- **What is required**
Wherever the string "hafnium" turns up in the data, copy the whole line.

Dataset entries
-*-*-

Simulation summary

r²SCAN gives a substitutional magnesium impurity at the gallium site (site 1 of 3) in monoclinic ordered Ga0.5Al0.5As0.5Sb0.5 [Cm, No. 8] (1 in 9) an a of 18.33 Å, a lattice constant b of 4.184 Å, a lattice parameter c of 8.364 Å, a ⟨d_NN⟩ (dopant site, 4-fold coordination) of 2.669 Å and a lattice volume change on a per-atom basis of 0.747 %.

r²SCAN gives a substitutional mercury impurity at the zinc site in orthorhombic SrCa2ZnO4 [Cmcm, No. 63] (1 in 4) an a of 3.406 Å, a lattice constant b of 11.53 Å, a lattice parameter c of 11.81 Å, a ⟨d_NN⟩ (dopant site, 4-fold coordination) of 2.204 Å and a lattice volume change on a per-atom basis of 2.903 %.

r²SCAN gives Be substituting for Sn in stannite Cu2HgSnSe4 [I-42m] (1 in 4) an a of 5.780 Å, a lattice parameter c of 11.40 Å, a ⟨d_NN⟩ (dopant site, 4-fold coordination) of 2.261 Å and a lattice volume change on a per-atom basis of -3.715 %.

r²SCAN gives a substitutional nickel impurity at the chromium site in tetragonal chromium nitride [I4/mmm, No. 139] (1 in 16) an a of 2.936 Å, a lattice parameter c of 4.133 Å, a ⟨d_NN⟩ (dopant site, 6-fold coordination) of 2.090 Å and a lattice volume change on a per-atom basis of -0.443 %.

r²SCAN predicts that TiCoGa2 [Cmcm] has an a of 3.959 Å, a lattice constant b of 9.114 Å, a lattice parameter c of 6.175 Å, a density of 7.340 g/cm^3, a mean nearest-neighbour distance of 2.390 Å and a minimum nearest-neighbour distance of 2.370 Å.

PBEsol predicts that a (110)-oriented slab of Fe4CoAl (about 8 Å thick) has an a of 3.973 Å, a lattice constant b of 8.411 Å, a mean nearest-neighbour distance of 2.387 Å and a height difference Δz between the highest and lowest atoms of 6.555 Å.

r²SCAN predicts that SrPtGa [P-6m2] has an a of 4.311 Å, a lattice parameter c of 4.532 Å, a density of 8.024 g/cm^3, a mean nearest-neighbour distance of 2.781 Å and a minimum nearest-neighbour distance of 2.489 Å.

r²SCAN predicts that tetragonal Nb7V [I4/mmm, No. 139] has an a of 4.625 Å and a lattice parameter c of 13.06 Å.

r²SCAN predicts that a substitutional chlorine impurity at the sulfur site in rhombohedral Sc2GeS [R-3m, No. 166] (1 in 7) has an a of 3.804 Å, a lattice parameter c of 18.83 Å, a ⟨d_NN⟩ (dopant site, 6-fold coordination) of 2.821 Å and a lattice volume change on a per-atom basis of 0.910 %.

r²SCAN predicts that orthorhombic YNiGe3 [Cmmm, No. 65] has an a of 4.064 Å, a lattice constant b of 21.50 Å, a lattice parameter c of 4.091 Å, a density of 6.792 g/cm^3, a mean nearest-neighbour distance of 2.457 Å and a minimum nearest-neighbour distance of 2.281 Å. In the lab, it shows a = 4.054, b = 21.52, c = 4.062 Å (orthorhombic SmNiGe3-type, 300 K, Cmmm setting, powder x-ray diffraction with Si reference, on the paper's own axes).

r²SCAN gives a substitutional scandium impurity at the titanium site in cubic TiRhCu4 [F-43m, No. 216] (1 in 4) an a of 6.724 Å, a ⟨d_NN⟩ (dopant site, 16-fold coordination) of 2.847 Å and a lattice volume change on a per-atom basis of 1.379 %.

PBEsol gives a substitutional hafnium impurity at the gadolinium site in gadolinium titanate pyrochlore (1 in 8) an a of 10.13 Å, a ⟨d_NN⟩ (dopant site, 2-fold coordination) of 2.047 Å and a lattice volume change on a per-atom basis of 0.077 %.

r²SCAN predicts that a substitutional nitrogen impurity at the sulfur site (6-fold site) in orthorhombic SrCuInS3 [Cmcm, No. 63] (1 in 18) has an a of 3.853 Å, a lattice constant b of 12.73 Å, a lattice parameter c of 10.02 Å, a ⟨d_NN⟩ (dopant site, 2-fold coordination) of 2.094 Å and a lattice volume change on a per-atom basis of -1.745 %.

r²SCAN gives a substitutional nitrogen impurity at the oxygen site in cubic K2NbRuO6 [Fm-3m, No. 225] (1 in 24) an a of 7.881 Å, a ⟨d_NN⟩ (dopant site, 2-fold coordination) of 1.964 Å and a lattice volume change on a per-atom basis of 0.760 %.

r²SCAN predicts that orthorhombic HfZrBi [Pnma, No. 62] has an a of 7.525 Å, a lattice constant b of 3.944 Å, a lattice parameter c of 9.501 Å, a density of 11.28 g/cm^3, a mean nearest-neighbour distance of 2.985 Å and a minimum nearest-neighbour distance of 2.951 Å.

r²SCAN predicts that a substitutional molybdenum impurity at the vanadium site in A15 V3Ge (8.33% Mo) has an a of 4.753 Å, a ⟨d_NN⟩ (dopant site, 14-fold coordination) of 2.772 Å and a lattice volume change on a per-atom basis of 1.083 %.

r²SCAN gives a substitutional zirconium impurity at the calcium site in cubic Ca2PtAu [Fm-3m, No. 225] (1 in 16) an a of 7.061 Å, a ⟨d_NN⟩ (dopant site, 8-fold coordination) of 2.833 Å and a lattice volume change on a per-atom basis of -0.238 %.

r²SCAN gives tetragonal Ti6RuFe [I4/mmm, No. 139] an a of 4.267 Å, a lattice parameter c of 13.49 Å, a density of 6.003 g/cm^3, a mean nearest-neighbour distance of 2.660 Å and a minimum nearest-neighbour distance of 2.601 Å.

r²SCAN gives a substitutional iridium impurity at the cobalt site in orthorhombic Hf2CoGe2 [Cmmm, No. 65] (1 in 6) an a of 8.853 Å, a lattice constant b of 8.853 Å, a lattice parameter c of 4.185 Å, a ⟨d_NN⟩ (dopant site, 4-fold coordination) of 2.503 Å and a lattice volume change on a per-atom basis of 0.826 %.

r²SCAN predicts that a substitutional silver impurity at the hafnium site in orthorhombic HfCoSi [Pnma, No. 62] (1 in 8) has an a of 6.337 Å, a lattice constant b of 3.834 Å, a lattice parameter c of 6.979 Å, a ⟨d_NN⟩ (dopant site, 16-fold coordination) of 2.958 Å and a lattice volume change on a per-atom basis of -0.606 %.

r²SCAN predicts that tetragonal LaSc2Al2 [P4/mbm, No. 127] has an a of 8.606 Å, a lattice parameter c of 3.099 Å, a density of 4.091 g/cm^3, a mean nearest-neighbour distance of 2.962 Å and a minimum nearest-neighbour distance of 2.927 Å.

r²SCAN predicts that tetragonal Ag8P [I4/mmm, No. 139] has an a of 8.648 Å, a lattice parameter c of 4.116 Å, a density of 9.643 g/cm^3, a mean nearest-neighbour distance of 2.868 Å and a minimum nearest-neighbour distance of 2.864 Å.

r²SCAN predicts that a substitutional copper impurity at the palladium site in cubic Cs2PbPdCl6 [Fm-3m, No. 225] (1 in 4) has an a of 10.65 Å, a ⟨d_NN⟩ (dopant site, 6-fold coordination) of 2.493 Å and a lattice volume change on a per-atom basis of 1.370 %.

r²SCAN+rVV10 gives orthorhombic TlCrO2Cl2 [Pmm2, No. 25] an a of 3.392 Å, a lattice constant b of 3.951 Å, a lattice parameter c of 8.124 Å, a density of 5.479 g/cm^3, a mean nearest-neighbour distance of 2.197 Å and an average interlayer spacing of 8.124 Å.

-*-*-

- **Task answer**
PBEsol gives a substitutional hafnium impurity at the gadolinium site in gadolinium titanate pyrochlore (1 in 8) an a of 10.13 Å, a ⟨d_NN⟩ (dopant site, 2-fold coordination) of 2.047 Å and a lattice volume change on a per-atom basis of 0.077 %.
r²SCAN predicts that a substitutional silver impurity at the hafnium site in orthorhombic HfCoSi [Pnma, No. 62] (1 in 8) has an a of 6.337 Å, a lattice constant b of 3.834 Å, a lattice parameter c of 6.979 Å, a ⟨d_NN⟩ (dopant site, 16-fold coordination) of 2.958 Å and a lattice volume change on a per-atom basis of -0.606 %.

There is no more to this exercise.